The following piece was written by a
friend, Adil Shamoo, born of a Chaldean family in Baghdad, who
teaches at the University of Maryland. It was published (9/18/12) by
Foreign Policy In Focus , a project of the Institute
for Policy Studies.
No to War with Iran
Israel
and the United States have waged a campaign of cyberwarfare and
covert operations against Iran for the past several years. If Iran
had taken similar actions toward Israel or the United States, we
would have considered it a declaration of open war. [Editor's note:
a recent Washington Post
article cited the State Department's top lawyer as saying that
cyberattacks may be considered an "act of war." - A.P.]
Iran is working hard to develop nuclear
capability—if not an actual weapon—despite its repeated denials.
After all, Iran is surrounded by the U.S. military might, and its
primary regional rival—Israel—has possessed a sizable nuclear
arsenal for decades. Nuclear proliferation is never desirable, but
for Iran it could fit with a perfectly rational strategic calculus.
Recent U.S. and Israeli
wars in the region drive this point home emphatically. In fact, these
conflicts—variously pitting the strongest military in the world and
the strongest in the Middle East against a host of weaker
rivals—cannot rightly be called wars. They are massacres. The kill
ratio of the powerful versus the weak fluctuates from 10 to 1 to over
one 100 to 1. Take the most glaring example, the 2008-2009 Israeli
invasion of Gaza. Gazans suffered 1,500 deaths and 5,000 wounded
compared to just 12 Israeli deaths.
Elsewhere, Americans were coerced into
war with Iraq by the myth of a mushroom cloud and the farcical notion
of eliminating terrorists in Afghanistan. These manufactured reasons
for war increased anti-American hatred and strengthened the
terrorists’ reach.

=======

Using the piece on war with Iran, answer these questions.
1. At which university does Adil Shamoo teach?
2. Which newspaper's article is cited in the editor's note?
3. How many deaths does the piece say Gazans suffered in the 2008-2009 Israeli invasion?

_RECORDED INFORMATION_:

=======

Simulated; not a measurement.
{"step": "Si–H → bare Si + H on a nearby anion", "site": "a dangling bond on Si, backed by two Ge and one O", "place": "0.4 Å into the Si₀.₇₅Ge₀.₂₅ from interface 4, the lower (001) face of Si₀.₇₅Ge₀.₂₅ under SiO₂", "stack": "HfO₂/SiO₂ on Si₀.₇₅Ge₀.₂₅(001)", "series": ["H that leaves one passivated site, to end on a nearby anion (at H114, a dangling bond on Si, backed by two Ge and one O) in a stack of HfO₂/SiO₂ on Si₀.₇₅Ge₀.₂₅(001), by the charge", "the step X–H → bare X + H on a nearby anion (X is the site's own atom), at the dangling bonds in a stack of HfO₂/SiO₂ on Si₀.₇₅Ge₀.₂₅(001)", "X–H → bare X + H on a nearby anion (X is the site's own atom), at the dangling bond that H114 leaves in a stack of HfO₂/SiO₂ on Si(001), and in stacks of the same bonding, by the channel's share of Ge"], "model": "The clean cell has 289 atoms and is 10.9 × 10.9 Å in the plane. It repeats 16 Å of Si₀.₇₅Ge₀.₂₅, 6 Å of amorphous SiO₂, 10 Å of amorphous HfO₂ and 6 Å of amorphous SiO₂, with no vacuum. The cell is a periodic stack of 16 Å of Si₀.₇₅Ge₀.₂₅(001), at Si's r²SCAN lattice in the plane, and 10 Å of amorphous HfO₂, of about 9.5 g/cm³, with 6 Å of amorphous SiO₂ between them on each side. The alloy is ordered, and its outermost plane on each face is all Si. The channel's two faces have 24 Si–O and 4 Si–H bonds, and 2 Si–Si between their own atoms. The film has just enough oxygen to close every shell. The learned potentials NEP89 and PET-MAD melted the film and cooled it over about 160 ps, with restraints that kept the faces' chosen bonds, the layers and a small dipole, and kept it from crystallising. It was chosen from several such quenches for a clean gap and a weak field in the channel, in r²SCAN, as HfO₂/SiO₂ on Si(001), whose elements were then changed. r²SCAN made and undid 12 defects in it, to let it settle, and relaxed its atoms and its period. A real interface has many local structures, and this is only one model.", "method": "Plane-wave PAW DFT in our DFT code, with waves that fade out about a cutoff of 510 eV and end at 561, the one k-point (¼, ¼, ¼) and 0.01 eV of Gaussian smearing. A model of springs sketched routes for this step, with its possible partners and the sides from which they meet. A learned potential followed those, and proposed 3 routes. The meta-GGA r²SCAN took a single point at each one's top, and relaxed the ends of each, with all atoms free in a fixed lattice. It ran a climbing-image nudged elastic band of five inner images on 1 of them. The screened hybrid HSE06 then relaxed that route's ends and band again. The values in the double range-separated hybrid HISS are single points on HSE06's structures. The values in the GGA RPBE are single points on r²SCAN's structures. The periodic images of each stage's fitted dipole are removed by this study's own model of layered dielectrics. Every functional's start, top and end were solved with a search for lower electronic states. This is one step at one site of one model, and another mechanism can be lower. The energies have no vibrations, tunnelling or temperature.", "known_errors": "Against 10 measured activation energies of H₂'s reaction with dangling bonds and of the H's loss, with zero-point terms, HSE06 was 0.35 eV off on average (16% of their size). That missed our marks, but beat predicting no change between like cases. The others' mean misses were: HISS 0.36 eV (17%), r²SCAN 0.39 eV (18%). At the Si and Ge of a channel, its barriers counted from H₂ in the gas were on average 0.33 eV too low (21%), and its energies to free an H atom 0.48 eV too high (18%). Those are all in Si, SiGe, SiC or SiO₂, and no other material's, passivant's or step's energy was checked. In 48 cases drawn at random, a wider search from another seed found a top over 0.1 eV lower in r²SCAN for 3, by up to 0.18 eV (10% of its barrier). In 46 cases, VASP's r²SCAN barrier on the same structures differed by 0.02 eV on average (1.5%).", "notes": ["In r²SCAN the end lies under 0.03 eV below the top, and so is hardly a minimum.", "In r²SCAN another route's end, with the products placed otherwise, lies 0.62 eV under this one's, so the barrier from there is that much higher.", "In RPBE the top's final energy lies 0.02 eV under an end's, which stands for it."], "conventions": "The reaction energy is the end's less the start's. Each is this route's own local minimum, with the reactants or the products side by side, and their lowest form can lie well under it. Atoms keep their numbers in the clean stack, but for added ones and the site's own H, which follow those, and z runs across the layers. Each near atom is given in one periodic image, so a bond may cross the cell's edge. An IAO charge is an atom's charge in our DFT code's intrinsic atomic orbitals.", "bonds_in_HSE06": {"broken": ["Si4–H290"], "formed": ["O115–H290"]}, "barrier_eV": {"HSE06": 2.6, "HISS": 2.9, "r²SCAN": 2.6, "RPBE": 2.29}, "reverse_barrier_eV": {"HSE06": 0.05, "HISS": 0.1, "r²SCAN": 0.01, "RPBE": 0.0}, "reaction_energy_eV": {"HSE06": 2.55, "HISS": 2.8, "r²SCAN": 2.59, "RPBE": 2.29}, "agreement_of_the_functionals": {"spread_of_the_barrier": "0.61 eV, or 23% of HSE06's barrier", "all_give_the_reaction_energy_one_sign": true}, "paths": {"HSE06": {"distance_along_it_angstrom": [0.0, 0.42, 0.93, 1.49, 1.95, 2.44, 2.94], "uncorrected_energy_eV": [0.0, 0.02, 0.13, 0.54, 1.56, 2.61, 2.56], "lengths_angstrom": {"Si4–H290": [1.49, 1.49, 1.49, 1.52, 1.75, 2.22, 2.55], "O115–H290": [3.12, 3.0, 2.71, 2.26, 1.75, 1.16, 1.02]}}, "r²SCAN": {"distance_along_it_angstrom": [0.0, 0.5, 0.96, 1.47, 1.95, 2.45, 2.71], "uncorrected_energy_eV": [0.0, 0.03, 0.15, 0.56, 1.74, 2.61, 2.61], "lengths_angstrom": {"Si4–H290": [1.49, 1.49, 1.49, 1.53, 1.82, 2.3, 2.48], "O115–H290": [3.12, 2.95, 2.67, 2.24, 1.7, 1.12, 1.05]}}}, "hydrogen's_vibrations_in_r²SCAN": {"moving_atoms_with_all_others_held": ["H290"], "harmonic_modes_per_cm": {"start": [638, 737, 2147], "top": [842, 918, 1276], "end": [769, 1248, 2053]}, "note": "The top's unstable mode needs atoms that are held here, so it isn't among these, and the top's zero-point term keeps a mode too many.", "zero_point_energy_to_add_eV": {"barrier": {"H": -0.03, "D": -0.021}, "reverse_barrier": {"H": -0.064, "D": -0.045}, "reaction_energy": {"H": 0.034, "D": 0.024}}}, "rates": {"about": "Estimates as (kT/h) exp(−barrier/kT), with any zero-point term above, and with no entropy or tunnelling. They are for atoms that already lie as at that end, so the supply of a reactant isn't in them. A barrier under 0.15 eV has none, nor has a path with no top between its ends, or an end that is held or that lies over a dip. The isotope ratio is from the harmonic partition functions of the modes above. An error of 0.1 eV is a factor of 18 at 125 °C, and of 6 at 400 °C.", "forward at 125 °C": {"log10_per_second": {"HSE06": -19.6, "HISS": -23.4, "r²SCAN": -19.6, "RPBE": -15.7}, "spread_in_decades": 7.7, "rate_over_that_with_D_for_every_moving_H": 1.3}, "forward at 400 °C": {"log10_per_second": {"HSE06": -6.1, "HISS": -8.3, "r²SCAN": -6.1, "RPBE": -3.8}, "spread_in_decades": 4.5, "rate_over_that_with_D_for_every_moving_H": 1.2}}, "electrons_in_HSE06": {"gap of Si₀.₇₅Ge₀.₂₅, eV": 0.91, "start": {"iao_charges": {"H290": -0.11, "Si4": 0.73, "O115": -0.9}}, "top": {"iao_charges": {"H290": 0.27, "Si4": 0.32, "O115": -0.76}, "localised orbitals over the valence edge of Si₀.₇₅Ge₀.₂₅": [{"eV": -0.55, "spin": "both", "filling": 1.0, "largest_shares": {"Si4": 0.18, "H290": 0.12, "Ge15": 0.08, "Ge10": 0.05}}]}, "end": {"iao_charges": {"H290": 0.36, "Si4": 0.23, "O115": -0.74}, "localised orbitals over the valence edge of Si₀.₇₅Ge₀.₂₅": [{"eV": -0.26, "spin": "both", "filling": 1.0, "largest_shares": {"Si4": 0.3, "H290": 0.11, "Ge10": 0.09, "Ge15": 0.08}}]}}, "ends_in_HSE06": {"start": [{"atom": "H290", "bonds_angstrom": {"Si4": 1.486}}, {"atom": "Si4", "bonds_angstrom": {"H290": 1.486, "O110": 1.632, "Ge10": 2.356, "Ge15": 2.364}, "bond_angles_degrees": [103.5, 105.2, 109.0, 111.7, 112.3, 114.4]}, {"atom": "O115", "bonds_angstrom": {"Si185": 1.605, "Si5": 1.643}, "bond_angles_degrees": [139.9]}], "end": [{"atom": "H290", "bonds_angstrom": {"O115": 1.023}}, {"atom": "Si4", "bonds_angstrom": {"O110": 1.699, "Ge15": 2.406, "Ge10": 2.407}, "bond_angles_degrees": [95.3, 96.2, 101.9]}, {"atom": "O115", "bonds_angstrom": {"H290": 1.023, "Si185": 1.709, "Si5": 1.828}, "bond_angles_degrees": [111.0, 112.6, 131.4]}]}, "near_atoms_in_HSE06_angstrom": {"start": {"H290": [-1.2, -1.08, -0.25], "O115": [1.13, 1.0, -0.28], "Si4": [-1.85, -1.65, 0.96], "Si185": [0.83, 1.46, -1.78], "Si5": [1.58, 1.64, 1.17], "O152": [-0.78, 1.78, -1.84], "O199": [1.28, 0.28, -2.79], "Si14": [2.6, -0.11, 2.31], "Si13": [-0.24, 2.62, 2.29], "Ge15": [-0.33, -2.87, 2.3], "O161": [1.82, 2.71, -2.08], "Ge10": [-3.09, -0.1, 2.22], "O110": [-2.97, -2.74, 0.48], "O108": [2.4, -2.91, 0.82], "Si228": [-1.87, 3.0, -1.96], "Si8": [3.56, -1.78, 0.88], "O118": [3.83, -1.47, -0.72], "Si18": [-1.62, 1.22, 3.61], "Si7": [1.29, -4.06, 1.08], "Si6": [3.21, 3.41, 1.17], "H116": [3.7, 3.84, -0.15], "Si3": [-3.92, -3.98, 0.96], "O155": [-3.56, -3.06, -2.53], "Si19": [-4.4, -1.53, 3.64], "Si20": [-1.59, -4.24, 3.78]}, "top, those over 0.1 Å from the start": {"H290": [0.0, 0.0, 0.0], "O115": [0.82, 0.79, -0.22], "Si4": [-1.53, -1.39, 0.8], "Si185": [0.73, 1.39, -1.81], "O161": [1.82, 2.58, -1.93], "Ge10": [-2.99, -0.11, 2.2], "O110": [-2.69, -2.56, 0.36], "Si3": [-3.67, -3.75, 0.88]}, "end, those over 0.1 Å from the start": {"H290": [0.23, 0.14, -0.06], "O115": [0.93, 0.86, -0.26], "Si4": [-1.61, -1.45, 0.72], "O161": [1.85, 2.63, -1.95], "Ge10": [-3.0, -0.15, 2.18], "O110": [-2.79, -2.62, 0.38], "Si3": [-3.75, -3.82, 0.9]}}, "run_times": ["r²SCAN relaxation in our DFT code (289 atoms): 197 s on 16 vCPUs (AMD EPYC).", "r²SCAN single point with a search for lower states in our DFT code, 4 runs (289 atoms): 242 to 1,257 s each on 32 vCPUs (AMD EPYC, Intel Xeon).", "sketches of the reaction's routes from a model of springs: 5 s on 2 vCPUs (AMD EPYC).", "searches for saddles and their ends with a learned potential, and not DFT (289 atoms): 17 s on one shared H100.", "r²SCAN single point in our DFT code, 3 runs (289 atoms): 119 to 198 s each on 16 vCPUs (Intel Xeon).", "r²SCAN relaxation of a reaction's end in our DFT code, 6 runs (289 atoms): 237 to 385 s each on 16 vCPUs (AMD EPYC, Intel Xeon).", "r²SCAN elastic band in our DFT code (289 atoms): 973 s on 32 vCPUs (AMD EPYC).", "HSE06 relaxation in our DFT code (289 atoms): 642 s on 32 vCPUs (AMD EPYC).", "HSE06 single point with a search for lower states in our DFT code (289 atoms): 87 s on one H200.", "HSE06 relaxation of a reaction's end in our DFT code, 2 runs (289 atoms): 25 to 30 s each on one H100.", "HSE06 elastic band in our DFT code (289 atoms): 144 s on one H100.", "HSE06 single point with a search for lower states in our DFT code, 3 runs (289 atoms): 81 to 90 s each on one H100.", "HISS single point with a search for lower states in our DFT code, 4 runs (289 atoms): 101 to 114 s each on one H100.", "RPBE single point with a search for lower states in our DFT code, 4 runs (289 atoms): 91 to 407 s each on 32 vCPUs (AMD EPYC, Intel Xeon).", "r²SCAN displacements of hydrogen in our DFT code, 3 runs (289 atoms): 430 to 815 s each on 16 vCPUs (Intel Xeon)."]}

=======

_REPLY TO THE TASK_:
1. The University of Maryland.
2. The Washington Post.
3. 1,500.